The SPC said the 11 ran multiple bases in Myanmar to engage in telecom fraud, illegal gambling dens and committed other crimes. It said the funds involved in fraud and gambling exceeded 10 billion yuan (about $1.4 billion).
“The gangs also intentionally murdered, assaulted, and illegally detained people involved in fraud, resulting in the deaths of 14 Chinese citizens and causing injuries to others.”
The outcome was widely anticipated after China’s robust intervention to shut down scam centres in Laukkaing in the Kokang self-administered zone in late 2023.
More executions expected
Analysts have speculated that it could be the first of many such verdicts emerging from courts on the mainland, because Beijing wants people involved in fraud operations in Southeast Asia to know they face the ultimate punishment for such crimes.
Scam centres in Myanmar, Cambodia and Laos have been reaping vast sums in recent years and causing severe trauma for people trafficked and forced to work in such compounds, as well as victims swindled out of their savings.
Chinese criminals are suspected to run many of the centres but experts monitoring the ‘scamdemic’ say people have been drawn from all over the world to work in such places and many do so voluntarily because of the lack of work opportunities in their home countries.

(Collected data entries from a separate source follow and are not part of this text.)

Simulation summary

| Crystal | Space group | Case | Functional | Calculated band gap [eV] | experiment |
|---|---|---|---|---|---|
| Sr6Ca2N4Se | R3m | (0001) plane strained biaxially by +0.8% | r2SCANh | 0.90 | - |
| γ-Ge3N4 | Fd-3m | - | HSE | 3.47 | - |
| zinc blende beryllium selenide | F-43m | (111) plane strained biaxially by +1.2% | GW (G0W0 from HSE06) | 4.12 | unstrained BeSe (F-43m): band gap = 4.0 eV |
| CdGaBiSe | R3m | - | AM05 | 0.00 | - |
| BaPdLiGa | R3m | - | GGA-PBEsol | 0.00 | - |
| BaAu2 | P6/mmm | in the BaCu2 lattice | HSE | 0.00 | - |
| AlB3N4 | Pm | [001] axis strained uniaxially by -1.5% | TASK | 4.24 | - |
| tetragonal yttrium dicarbide | I4/mmm | uniaxial [110] strain of +2%, laterally clamped | LDA+SOC | 0.00 | unstrained YC2 (I4/mmm): band gap = 0 eV (a metal, no gap) |
| Cs2ZrCl4Br2 | C2/m | - | DD-RSH-CAM+SOC | 6.12 | - |
| Mg2ZnO3 | I4/mmm | uniaxial [110] strain of +2.4%, laterally clamped | HLE17 | 3.63 | - |
| SrMgAl3 | I-4m2 | - | HSE12 | 0.00 | - |
| CoPt8 | I4/mmm | under 15 GPa | HSEsol | 0.00 | - |
| TiFePt2 | Fmmm | - | r2SCAN+rVV10 | 0.00 | - |
| FeGa2Si | P6_3/mmc | (0001) biaxial strain, ε_∥ = -3.6%, ε_⊥ = 0 | HSE | 0.00 | - |
| GaBNSb | Pmc2_1 | - | r2SCAN+SOC | 0.00 | - |
| NbMoSe3Te | P3m1 | - | optB88-vdW | 0.00 | - |
| HgSc2Se2Te2 | C2 | - | GW (G0W0 from HSE06) | 2.30 | - |
| LaScTa2O8 | C2 | - | HSE | 5.32 | - |
| MgCd3Zn2O6 | P3m1 | - | r²SCAN | 0.46 | - |
| In2Al4AsP3Sb2 | C2 | - | HSE | 1.18 | - |
| LuBrI2 | P2_1/m | - | r2SCAN0 | 4.43 | - |
| MgZnO2 | P-3m1 | under 10 GPa | TPSS | 2.24 | Mg0.5Zn0.5O (alloy): band gap = 4.5 eV (film) |
| InAl3Sb2As2 | Cm | - | B1WC | 0.70 | - |
| Hf3SSe4Te | P3m1 | [11-20] axis strained uniaxially by -0.5% | rVV10 | 0.00 | - |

Calculated properties

| Compound | Case | Functional | Remark | log10 k_fwd (s⁻¹) at 200 °C | log10 k_fwd (s⁻¹) at 300 °C | log10 k_fwd (s⁻¹) at 400 °C | log10 of the site-normalized backward rate constant in s⁻¹ at unit coverages, 300 °C |
|---|---|---|---|---|---|---|---|
| dissociation of adsorbed CH₂C(O)CHC(CH₂)O into adsorbed CH₂C(O)CHC(CH)O and H on O-precovered Ru(0001) (3.9 O atoms per nm²) | in-plane cell area 1.02 nm² | harmonic transition-state theory on optB88-vdW//rev-vdW-DF2 | the same calculation in rev-vdW-DF2 missed its lab check on clean surfaces' barriers; the layer rearranges into a higher form than its reference, and a lower one may exist | -0.5 | 1.9 | 3.7 | 10.8 |
| the reaction CH2C(O)CHC(CH)O* → CH2C(O)CHC(C)O* + H* on Mo(111) | - | harmonic transition-state theory on RPBE//rev-vdW-DF2 | - | 8.3 | 9.1 | 9.7 | 3.4 |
CHI3 [P63], at 3 GPa
functional: rVV10
average electron effective mass: 0.57 m_e

Hg3S2Te [Cc], P1 order
functional: PET-OMat-S (machine-learned potential)
G_H: 14.16 GPa
Young's modulus (Voigt–Reuss–Hill average): 38.21 GPa
maximum zone-centre phonon frequency ω_max of the modelled cell: 242.8 cm^-1
ΔE vs. Imm2 order: -2.181 meV per atom
Poisson's ratio (Voigt–Reuss–Hill average): 0.350
isotropic aggregate V_P: 2.894 km s⁻¹

ScYCs2O4 [P-3m1, trigonal]
functional: SevenNet-l3i5 (machine-learned potential)
remark: without LO-TO splitting
highest phonon wavenumber at q = 0 (without LO–TO splitting): 492 cm^-1

V2NaScO7 [C2, monoclinic]
functional: r²SCAN-L
enthalpy of formation: -2.8 eV/atom

diiron trisulfide [C2/m, monoclinic]
functional: HSE06
remark: doubtful: the cell isn't fully relaxed
calculated bandgap: 0.0 eV

Ag9Cu [P4/m]
functional: r2SCAN
lattice parameter a: 6.439 Å
c: 4.042 Å
ρ: 10.25 g/cm3
average distance from each atom to its closest neighbor: 2.833 Å
shortest Ag–X distance (X in the first shell): 2.818 Å
d_max from Ag to its first coordination shell: 2.931 Å

In3Pd2 [P-3m1, trigonal], -1% (10-10) biaxial strain
functional: r2SCAN
electronic density of states near the Fermi level (within about 0.2 eV): 0.270 states/eV per atom
average in-plane stress (σ_xx + σ_yy)/2 (tensile > 0): -1.843 GPa

Pd6FeHf [P4/mmm, tetragonal], -0.8% (001) biaxial strain
functional: PBEsol+DMFT
maximum long-time d-shell magnetic moment in the paramagnetic phase: 3.008 μ_B
maximum instantaneous local moment of a d shell: 3.109 μ_B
DFT results

crystal, space group, case, theory, result
trigonal Zr2CuAsP, "P3m1, #156", external pressure of 10 GPa, GGA-PBEsol, computed band-gap energy 0.00 eV
Nb2SeS, Cm, -, GGA-PBEsol, V/N 16.3 Å³ per atom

Recently, leaders in both Myanmar and Cambodia have been demolishing scam compounds, but experts such as Jacob Sims, Jason Tower and others have suggested these have usually been stunts to try to show powerbrokers in China and the US that they are cracking down on the problem.
China’s Public Security Ministry said over 7,600 Chinese nationals accused of online gambling and telecom fraud were repatriated from Myawaddy, a town on Myanmar’s southeastern border with Thailand, in 2025.
And many hundreds more have been flown home from Mae Sot in northwestern Thailand in recent weeks after the demolition of scam compounds such as KK Park.
‘Bai family are next’
Harvard researcher Jacob Sims, who compiled a troubling report about the extent of scam operations in Cambodia last year, posted a video of the court verdict on X and said: “This is the first time China has put Myanmar-based scam bosses to death.”
He predicted that another notorious clan from Laukkaing could get the same fate, saying: “Five more from the Bai family are next. Trials for the Wei and Liu clans are still ongoing.”
The Bai family is another clan from Laukkaing arrested and handed over to Chinese authorities after the crackdown in late 2023.
“The scam industry hasn’t disappeared. It’s just moved south,” Sims said. “The question now is whether anyone in Cambodia or along the Thai border is paying attention.”
Meanwhile, US and British authorities have also been doing their bit to target the heads of scam centres in Southeast Asia.
Their most prominent action was imposing sanctions on the Prince Group in Cambodia and seizing about $15 billion worth of bitcoin, plus properties worth $172 million in Britain last October.
That intervention led to Chinese police arresting Prince Group chairman and alleged ‘scam billionaire’ Chen Zhi earlier this month.
He could face a similar fate, depending on how the cards fall in coming years.